Peter Blair Henry is the Class of 1984 Senior Fellow at Stanford University’s Hoover Institution, Senior Fellow at Stanford’s Freeman Spogli Institute for International Studies (FSI), and Dean Emeritus of New York University’s Leonard N. Stern School of Business. The youngest person ever named to the Stern Deanship, Peter served as Dean from January 2010 through December 2017 and doubled the school’s average annual fundraising. Formerly the Konosuke Matsushita Professor of International Economics at Stanford University’s Graduate School of Business, from 2001–2006 Peter’s research was funded by an NSF CAREER Award, and he has authored numerous peer-reviewed articles in the flagship journals of economics and finance, as well as a book on global economic policy, Turnaround: Third World Lessons for First World Growth (Basic Books).
A Vice Chair of the Boards of the National Bureau of Economic Research and the Economic Club of New York, Peter also serves on the Boards of Citigroup and Nike. In 2015, he received the Foreign Policy Association Medal, the highest honor bestowed by the organization, and in 2016 he was honored as one of the Carnegie Foundation’s Great Immigrants.
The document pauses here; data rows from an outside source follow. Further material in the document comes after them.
{"compound": "fcc Ir(111)/H/fcc Ir(111) junction with 12.1 H atoms per nm²", "system": "lower layer first, close-packed directions parallel, aligned electrodes", "method": "DFT-r2SCAN", "remark": "an idealized interface", "net Bader charge per area of the H [e/nm²]": -1.2}
{"compound": "H at 6.9 atoms per nm² sandwiched by CsCl-type NiAl(110) on either side", "system": "sequence from the lowest layer up, close-packed atomic rows parallel to each other", "method": "DFT-r2SCAN", "remark": "an idealized interface; a lower structure may exist", "net Bader charge per area of the H [e/nm²]": -3.6}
tetragonal RbFe2Bi2 in No. 139, spins antiparallel between neighbouring (100) planes by PW91 → density of states within about 0.4 eV of the Fermi level 0.807 states/eV per atom, largest spin moment on one atom 2.610 μB
hexagonal SiGe in No. 187, +2% uniaxial strain parallel to [11-20] by DFT-PBEsol → energy relative to the unstrained cell 3.784 meV/atom, uniaxial stress, positive in tension 2.897 GPa
tetragonal Na2LiInP2 in No. 115 by PET-OMAD-S (machine-learned potential) → elastic constant C44 21.34 GPa, Poisson's ratio (Hill average) 0.239, longitudinal speed of sound in a polycrystal 4.789 km/s, transverse speed of sound in a polycrystal 2.803 km/s, elastic Debye temperature 339.1 K
tetragonal Zr2PdNi in No. 123 by DFT-PBE → formation energy -0.5 eV/atom
monoclinic SnWO5 in No. 6 by DFT-PBE (remark: doubtful) → electron effective mass 0.52 m_e
BaPtSb in P-6m2 by DFT-PBE (remark: doubtful) → mean Fermi velocity 4.357 10⁵ m/s
B2 CoFe in Pm-3m, -3% uniaxial strain along [110] by DFT (r2SCAN) (remark: without LO-TO splitting) → highest zone-center phonon 295 cm-1
Ta2NbCN2 in Cm, Cm order with 67% unlike pairs by optB88-vdW (remark: doubtful: it includes the strain energy of another functional's geometry) → energy relative to the Pm order 4.993 meV/atom
VSnS4 in P3m1, no spin by DFT (LDA) → volume 19 Å³/atom
rhombohedral TaMo4 in No. 166 by DFT-PBE → computed band gap 0.0 eV
trigonal In2PSb in No. 156 by DFT (LDA) → lowest optical phonon at the zone centre (negative if imaginary) 36.33 cm⁻¹
tetragonal LiAlZr2O6 in No. 123 by DFT-PBE → lattice constant a 4.056 Å, lattice constant c 8.185 Å, density 3.852 g/cm³, mean distance to the nearest neighbour 2.178 Å
monoclinic SnGe in No. 12, +1.5% biaxial strain parallel to (001) by PET-OMAD-S (machine-learned potential) → lowest optical phonon at the zone centre (negative if imaginary) 42.14 cm⁻¹
CaF2-type NiSi2, +3% biaxial strain parallel to (001) by GFN1-xTB (tight binding) → volume 15 Å³/atom [measured: unstrained NiSi2 (Fm-3m): volume 13.17 Å³/atom (diffraction)]
orthorhombic HfZr3S8 in No. 65 by PET-OMat-S (machine-learned potential) (remark: doubtful: it relaxed to a cell whose proportions differ from the given one's by over 8%) → volume 20 Å³/atom
monoclinic AlTaO4 in No. 12, -0.75% uniaxial strain parallel to [010] by DFT (r2SCAN) → hole mass (harmonic mean over directions) 2.640 m_e, energy relative to the unstrained cell 0.711 meV/atom, uniaxial stress, positive in tension -2.363 GPa
1T-SnSe2 in No. 164, +1.2% biaxial strain parallel to (0001) by PBE+D3(BJ) → strain normal to the (0001) plane -1.448 %
trigonal Ga3N2As in No. 156, +0.5% biaxial strain parallel to (0001) by WC → density of states within about 0.2 eV of the Fermi level 0.112 states/eV per atom
orthorhombic AgNiO2 in No. 63 by DFT-PBE → magnetic moment 0.0 μB/atom
trigonal Y3ScIn4B4N12 in No. 156 by PET-MAD-S 1.6 (machine-learned potential) → elastic constant C44 45.57 GPa, Poisson's ratio (Hill average) 0.260, longitudinal speed of sound in a polycrystal 5.336 km/s, transverse speed of sound in a polycrystal 3.039 km/s, elastic Debye temperature 433.6 K
Ba2Hf2P3Cl3 in P-6m2 by MS2 → computed band gap 0.0 eV
Rb2VNbO6 in Fm-3m by DFT-PBEsol (remark: doubtful) → electron effective mass 0.37 m_e
orthorhombic SnO in No. 31 by PBE+D3(BJ) → volume 19 Å³/atom [measured: SnO (P4/nmm): volume 17.48 Å³/atom (diffraction)]
rhombohedral Ge7Si3 in No. 160, P = 1 GPa by MACE-MPA-0 (machine-learned potential) → volume 22 Å³/atom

trigonal K6SO5 in P31m, No. 157; DFT (LDA); mean atomic volume: 18 Å³/atom
tetragonal ordered Hf2Al0.75Ga0.25 in P422, No. 89; DFT-PBE; mean atomic volume: 20 Å³/atom
Pd; DFT-PBEsol; mean atomic volume: 15 Å³/atom; vs measured: volume 14.75 Å³/atom (diffraction)
CrB-type YbSi; PET-OMat-S (machine-learned potential); mean atomic volume: 21 Å³/atom
tetragonal Mo5As4 in I4/m, No. 87; DFT-PBEsol; mean atomic volume: 17 Å³/atom
trigonal PtS2 in P-3m1, No. 164; r²SCAN+rVV10 (remark: doubtful: it relaxed to a cell whose proportions differ from the given one's by over 8%); mean atomic volume: 19 Å³/atom; vs measured: volume 18.26 Å³/atom (diffraction)
orthorhombic BaSn in Cmcm, No. 63; DFT-PBE; mean atomic volume: 40 Å³/atom; vs measured: volume 38.53 Å³/atom (diffraction)
ScInN2 in Pmmn; DFT-r2SCAN; mean atomic volume: 12 Å³/atom
tetragonal ZrSn3O8 in I-42m, No. 121; PBE+D3(BJ); mean atomic volume: 12 Å³/atom
Ag2Ga2Se3S in C2; DFT-PBEsol; mean atomic volume: 23 Å³/atom
rhombohedral ordered In0.5Ga0.5Te in R-3m, No. 166; PET-OMat-S (machine-learned potential); mean atomic volume: 29 Å³/atom
SrCaO2 in P-6m2; DFT-PBEsol; mean atomic volume: 15 Å³/atom
trigonal MnNiSeTe in P3m1, No. 156; DFT-PBE; mean atomic volume: 19 Å³/atom
pyrite-type PdSe2; CHGNet 0.3.0 (machine-learned potential); mean atomic volume: 20 Å³/atom; vs measured: PdSe2 (Pbca): volume 21.20 Å³/atom (diffraction)
layered perovskite KLaTiO4; r²SCAN+rVV10; mean atomic volume: 14 Å³/atom; vs measured: volume 14.20 Å³/atom (298 K, diffraction)
tetragonal ordered SrHf0.5Zr0.5SO2 in I4/m, No. 87; DFT (LDA); mean atomic volume: 16 Å³/atom
rhombohedral CdZnNCl in R3m, No. 160; DFT-PBEsol; mean atomic volume: 18 Å³/atom
orthorhombic WGeSi in Ibam, No. 72; MACE-MPA-0 (machine-learned potential); mean atomic volume: 14 Å³/atom
Si4Ge2CSn in P3m1; MACE-MPA-0 (machine-learned potential); mean atomic volume: 20 Å³/atom
tetragonal Li3TlTeSe2 in P4/mmm, No. 123; DFT-PBE; mean atomic volume: 27 Å³/atom
monoclinic SnPtSe4 in P2/m, No. 10; optB88-vdW; mean atomic volume: 25 Å³/atom
monoclinic Hf2ZrSnO8 in Pm, No. 6; DFT-PBEsol; mean atomic volume: 11 Å³/atom
delafossite LaCuO2 in R-3m, No. 166; DFT-PBE; mean atomic volume: 19 Å³/atom; vs measured: volume 18.10 Å³/atom (diffraction)
trigonal Cs2HfF6 in P-3m1, No. 164; vdW-DF-C09; mean atomic volume: 18 Å³/atom; vs measured: volume 19.65 Å³/atom (diffraction)
KBa3 in P63/mmc; DFT (LDA); mean atomic volume: 56 Å³/atom
orthorhombic LiB2C4 in Amm2, No. 38; PET-OMAD-S (machine-learned potential); mean atomic volume: 9 Å³/atom
orthorhombic ordered Sn0.5Si0.5 in Pmma, No. 51; PET-OMAD-S (machine-learned potential); mean atomic volume: 27 Å³/atom
orthorhombic Ga2AlAsSb2 in Imm2, No. 44; DFT-PBE; mean atomic volume: 28 Å³/atom
rhombohedral YScAl2N4 in R-3m, No. 166; DFT-PBEsol; mean atomic volume: 11 Å³/atom
orthorhombic ordered Sn0.5Si0.25Ge0.25 in Imm2, No. 44; PET-OMat-S (machine-learned potential); mean atomic volume: 29 Å³/atom
orthorhombic ordered Ba0.5Sr0.5TiO3 in Amm2, No. 38; DFT-PBE; mean atomic volume: 13 Å³/atom
monoclinic Ba2FeNiF8 in Cm, No. 8; PET-OMat-S (machine-learned potential); mean atomic volume: 16 Å³/atom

With financial support from the Hoover Institution and the Alfred P. Sloan Foundation, Peter leads the Ph.D. Excellence Initiative (PhDEI), a post-baccalaureate program designed to address underrepresentation in economics by mentoring exceptional students of color interested in pursuing doctoral studies in the field. For his leadership of the PhDEI, Peter received the 2022 Impactful Mentoring Award from the American Economic Association. Peter received his PhD in economics from MIT and Bachelor’s degrees from Oxford University, where he was a Rhodes Scholar, and the University of North Carolina at Chapel Hill, where he was a Morehead-Cain Scholar, a member of Phi Beta Kappa, a reserve wide receiver on the football team, and a finalist in the 1991 campus-wide slam dunk competition.
Born in Kingston, Jamaica, in 1969, Peter became a U.S. citizen in 1986. He lives in Stanford and Düsseldorf with his wife and four sons.